[DOCUMENT PASSAGE — start]
22(May) Minimize Max Distance to Gas Station

22. Minimize Max Distance to Gas Station

The problem can be found at the following link: Question Link

Problem Description

We have a horizontal number line. On that number line, we have gas stations at positions stations[0], stations[1], ..., stations[N-1], where n is the size of the stations array. We can add k more gas stations so that d, the maximum distance between adjacent gas stations, is minimized. We need to find the smallest possible value of d. Find the answer exactly to 2 decimal places.

Example 1:

Input:

n = 10
stations = [1, 2, 3, 4, 5, 6, 7, 8, 9, 10]
k = 9

Output:

0.50

Explanation: Each of the 9 stations can be added midway between all the existing adjacent stations.

My Approach

1. Sort the Array:

   • Ensure that the gas stations are in sorted order, which is already given in the problem constraints.

2. Binary Search:

   • Use binary search to find the smallest possible maximum distance d.

   • Set l (low) to a very small positive value (e.g., 1e-9) to avoid division by zero.

   • Set h (high) to the difference between the first and last gas stations in the array.

3. Counting Intervals:

   • For each mid-point (mid = (l + h) / 2.0) in the binary search, calculate the number of additional gas stations needed if mid were the maximum distance.
[DOCUMENT PASSAGE — finish]
▸ WHAT THE TASK REQUIRES
Use the passage on minimizing the maximum distance to a gas station to answer these questions.
1. To how many decimal places must the answer be found?
2. In Example 1, what is the value of k?
3. What is h (high) set to in the binary search?
[DATASET EXTRACT — start]
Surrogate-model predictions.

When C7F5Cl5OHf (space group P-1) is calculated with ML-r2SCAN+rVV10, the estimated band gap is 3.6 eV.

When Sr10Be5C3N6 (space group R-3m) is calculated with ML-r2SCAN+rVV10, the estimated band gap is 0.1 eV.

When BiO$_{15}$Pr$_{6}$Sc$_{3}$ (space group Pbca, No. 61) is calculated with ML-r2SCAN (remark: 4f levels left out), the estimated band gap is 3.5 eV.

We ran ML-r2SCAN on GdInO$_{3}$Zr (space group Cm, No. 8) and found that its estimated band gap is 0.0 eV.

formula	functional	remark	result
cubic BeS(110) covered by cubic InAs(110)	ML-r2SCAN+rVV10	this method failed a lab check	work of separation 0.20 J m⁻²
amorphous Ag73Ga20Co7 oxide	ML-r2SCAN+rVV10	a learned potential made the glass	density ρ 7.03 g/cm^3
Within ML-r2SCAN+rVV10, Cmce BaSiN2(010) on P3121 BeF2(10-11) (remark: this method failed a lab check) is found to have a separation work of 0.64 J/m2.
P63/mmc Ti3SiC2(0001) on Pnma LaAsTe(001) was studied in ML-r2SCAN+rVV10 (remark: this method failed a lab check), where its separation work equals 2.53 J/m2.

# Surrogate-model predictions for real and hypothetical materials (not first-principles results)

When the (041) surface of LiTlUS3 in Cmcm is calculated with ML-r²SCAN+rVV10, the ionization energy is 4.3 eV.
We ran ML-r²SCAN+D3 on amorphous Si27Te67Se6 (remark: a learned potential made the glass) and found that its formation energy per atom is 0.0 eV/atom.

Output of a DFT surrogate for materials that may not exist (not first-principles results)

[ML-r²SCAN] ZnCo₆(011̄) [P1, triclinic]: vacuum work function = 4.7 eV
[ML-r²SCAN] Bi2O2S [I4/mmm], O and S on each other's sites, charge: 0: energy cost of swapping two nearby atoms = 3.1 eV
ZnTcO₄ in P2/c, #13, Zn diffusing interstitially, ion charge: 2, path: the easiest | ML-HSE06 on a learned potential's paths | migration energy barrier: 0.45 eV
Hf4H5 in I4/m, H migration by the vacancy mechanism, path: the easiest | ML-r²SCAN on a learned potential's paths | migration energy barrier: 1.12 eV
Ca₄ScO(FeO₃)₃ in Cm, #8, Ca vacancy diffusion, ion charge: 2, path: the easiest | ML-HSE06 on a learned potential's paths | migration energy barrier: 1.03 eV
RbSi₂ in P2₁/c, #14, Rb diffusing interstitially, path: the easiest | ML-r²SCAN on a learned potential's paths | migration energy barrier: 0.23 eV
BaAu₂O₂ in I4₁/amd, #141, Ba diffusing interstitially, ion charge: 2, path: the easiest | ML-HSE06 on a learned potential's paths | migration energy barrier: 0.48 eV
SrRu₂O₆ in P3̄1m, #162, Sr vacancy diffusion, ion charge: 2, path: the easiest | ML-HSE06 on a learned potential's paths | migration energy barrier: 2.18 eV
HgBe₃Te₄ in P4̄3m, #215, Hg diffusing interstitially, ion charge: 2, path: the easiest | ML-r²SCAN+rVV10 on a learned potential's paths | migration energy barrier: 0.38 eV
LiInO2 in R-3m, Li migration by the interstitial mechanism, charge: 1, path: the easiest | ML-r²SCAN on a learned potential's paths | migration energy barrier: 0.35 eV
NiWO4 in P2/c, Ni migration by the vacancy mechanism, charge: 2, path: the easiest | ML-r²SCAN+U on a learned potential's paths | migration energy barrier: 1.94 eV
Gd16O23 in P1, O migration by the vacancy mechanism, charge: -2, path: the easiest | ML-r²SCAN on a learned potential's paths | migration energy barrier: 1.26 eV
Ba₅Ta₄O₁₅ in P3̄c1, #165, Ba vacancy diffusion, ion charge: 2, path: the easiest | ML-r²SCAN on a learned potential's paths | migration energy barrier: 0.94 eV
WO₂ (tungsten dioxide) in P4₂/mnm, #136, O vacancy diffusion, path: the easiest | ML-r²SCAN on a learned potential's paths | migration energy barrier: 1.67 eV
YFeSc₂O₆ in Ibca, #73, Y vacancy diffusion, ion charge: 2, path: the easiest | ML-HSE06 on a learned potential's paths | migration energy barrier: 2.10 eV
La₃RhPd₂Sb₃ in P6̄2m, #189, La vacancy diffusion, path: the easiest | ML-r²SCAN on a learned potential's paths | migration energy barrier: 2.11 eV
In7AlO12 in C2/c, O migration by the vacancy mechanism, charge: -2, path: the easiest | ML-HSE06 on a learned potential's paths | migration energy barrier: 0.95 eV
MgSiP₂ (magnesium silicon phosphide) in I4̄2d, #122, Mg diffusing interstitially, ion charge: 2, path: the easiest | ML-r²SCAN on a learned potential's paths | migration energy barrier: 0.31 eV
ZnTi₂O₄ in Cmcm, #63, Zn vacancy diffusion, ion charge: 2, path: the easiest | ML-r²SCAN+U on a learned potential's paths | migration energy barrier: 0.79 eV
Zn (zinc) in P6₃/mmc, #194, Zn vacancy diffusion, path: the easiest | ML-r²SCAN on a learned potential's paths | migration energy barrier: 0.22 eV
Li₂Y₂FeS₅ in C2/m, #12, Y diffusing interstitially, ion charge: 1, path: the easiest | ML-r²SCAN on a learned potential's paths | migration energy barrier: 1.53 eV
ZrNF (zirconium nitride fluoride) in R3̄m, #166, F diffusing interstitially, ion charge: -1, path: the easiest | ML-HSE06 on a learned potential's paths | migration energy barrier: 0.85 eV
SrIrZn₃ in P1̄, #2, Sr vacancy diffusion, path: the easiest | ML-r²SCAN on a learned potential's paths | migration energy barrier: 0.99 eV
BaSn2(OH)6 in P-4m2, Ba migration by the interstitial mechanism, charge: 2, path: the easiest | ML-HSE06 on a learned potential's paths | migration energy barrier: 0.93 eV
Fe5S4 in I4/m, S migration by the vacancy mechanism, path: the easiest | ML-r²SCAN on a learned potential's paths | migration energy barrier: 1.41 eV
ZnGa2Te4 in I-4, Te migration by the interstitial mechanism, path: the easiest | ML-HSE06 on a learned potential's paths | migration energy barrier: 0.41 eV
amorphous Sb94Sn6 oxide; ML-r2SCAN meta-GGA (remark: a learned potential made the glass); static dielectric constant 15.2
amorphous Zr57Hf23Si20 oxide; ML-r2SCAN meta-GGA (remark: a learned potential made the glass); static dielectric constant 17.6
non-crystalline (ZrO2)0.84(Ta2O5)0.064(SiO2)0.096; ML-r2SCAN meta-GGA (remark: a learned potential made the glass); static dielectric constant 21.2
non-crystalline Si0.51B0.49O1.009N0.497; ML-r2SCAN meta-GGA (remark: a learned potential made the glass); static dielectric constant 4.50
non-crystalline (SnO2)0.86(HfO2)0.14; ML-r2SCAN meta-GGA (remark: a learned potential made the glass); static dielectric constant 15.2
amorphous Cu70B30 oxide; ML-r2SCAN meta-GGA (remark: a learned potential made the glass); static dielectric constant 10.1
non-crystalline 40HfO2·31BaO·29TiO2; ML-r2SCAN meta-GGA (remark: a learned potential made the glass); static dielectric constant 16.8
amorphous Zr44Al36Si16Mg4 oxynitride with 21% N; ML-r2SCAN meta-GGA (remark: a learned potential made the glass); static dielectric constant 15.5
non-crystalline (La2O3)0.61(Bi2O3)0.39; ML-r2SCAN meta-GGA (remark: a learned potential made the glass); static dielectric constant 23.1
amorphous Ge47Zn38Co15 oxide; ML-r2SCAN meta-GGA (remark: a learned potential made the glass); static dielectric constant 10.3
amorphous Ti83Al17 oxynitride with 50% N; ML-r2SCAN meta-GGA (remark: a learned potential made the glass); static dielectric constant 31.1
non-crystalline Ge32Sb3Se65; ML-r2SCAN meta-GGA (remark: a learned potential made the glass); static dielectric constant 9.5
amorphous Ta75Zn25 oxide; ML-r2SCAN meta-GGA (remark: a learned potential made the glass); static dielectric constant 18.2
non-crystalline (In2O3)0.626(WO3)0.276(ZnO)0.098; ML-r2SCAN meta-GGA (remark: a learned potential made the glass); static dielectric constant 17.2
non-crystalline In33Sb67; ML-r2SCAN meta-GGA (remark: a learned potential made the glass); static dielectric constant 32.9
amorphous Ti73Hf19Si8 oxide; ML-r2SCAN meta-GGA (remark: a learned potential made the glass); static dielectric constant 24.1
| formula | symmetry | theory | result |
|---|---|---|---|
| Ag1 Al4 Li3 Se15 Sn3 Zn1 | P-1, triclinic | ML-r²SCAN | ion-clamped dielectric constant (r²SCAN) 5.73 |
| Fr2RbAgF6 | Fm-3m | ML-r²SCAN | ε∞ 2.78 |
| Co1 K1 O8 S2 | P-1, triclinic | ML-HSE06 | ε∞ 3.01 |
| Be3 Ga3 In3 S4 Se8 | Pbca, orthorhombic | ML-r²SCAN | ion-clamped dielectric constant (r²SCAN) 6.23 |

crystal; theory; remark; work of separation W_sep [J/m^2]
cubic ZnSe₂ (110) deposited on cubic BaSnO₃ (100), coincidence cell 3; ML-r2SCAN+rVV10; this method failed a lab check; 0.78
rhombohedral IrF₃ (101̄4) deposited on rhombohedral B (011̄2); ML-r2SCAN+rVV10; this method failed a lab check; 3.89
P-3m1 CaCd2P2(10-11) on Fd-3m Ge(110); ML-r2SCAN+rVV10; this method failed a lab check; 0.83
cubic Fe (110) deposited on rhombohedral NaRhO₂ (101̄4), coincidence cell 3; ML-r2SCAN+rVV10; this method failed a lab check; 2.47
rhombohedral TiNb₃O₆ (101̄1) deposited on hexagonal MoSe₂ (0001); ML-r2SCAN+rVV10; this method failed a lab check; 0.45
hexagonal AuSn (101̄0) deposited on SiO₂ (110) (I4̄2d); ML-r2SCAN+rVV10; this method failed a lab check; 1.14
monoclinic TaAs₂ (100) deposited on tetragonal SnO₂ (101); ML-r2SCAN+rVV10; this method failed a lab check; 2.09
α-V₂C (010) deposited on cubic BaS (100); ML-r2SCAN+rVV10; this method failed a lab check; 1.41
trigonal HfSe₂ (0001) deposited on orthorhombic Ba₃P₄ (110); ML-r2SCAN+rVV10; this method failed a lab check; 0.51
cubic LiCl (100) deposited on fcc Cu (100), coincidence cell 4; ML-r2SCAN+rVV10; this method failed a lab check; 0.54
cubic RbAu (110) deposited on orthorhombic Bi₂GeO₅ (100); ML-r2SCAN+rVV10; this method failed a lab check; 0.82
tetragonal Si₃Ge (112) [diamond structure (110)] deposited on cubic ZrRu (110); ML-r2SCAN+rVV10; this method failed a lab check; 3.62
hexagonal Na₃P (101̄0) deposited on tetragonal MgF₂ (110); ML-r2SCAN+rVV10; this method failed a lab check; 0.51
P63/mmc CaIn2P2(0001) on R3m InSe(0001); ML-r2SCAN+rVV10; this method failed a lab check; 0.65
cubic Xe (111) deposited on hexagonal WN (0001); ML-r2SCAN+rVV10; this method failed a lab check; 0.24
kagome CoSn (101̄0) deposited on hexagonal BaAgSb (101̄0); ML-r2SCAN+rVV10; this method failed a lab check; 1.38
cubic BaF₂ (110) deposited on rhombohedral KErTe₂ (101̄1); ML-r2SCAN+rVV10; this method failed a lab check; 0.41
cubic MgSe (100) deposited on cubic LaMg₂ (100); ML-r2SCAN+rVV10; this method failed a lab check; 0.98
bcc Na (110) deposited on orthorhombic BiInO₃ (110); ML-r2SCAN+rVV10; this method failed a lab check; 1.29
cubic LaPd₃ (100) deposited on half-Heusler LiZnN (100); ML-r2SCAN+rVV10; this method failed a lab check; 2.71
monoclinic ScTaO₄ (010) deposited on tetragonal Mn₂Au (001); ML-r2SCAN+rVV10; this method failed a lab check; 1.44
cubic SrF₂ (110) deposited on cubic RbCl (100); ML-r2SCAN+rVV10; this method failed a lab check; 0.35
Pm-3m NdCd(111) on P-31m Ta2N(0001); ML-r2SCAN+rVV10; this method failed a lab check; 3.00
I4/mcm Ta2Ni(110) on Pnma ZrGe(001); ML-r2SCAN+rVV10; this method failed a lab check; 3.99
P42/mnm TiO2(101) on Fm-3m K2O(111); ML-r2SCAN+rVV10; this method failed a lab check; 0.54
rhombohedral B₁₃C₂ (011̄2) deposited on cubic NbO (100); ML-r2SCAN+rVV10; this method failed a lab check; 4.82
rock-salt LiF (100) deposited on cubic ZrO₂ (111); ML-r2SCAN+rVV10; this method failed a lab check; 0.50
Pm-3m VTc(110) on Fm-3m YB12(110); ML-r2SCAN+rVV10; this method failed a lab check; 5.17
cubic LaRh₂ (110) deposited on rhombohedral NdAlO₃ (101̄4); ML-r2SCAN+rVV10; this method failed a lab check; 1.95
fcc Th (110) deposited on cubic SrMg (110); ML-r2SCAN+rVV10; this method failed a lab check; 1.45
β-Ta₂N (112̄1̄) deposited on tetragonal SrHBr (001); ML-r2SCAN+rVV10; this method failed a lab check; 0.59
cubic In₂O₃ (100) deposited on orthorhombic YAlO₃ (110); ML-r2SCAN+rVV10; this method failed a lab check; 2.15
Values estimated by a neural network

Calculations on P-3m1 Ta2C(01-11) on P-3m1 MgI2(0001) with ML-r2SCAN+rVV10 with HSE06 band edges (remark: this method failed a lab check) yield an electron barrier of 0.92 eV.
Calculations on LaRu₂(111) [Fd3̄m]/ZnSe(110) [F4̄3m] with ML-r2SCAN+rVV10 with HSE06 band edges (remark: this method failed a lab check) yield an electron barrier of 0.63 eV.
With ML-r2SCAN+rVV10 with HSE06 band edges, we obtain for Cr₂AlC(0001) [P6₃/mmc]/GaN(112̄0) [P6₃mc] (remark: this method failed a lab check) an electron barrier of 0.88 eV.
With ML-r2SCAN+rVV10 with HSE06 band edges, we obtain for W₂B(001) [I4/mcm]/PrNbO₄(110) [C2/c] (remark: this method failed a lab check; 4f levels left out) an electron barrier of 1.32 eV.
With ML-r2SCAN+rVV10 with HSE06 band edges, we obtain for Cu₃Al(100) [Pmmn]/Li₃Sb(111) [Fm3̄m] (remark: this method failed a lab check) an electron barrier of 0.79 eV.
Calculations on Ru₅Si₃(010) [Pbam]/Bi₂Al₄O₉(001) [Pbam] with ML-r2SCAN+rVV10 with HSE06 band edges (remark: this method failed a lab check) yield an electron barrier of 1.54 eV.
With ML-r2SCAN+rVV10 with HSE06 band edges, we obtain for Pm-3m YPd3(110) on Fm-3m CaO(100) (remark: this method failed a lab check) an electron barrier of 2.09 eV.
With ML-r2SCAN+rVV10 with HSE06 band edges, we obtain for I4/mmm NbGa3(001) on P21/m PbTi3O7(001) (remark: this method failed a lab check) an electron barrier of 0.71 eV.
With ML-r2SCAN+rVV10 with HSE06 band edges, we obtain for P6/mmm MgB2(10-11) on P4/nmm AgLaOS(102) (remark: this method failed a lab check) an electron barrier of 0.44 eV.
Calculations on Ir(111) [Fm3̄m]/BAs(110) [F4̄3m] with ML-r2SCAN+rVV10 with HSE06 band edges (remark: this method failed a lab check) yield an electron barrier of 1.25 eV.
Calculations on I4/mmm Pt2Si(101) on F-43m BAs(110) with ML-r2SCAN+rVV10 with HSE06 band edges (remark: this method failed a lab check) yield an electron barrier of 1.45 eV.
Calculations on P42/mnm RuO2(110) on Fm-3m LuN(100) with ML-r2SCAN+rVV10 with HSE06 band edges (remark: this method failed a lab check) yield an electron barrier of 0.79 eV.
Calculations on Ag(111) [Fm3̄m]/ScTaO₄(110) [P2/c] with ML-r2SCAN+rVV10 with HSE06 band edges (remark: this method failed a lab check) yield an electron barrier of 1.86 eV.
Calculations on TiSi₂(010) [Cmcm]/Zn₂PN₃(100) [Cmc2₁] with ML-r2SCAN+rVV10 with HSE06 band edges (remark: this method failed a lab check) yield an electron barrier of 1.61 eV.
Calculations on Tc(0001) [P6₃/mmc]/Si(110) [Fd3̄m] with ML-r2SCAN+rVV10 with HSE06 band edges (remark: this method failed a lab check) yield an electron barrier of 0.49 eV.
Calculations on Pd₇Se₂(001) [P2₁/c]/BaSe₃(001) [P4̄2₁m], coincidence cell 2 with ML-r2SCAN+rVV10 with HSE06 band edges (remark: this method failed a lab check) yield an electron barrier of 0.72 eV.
[DATASET EXTRACT — finish]
▸ ANSWER BOX
1. 2 decimal places.
2. 9.
3. The difference between the first and last gas stations in the array.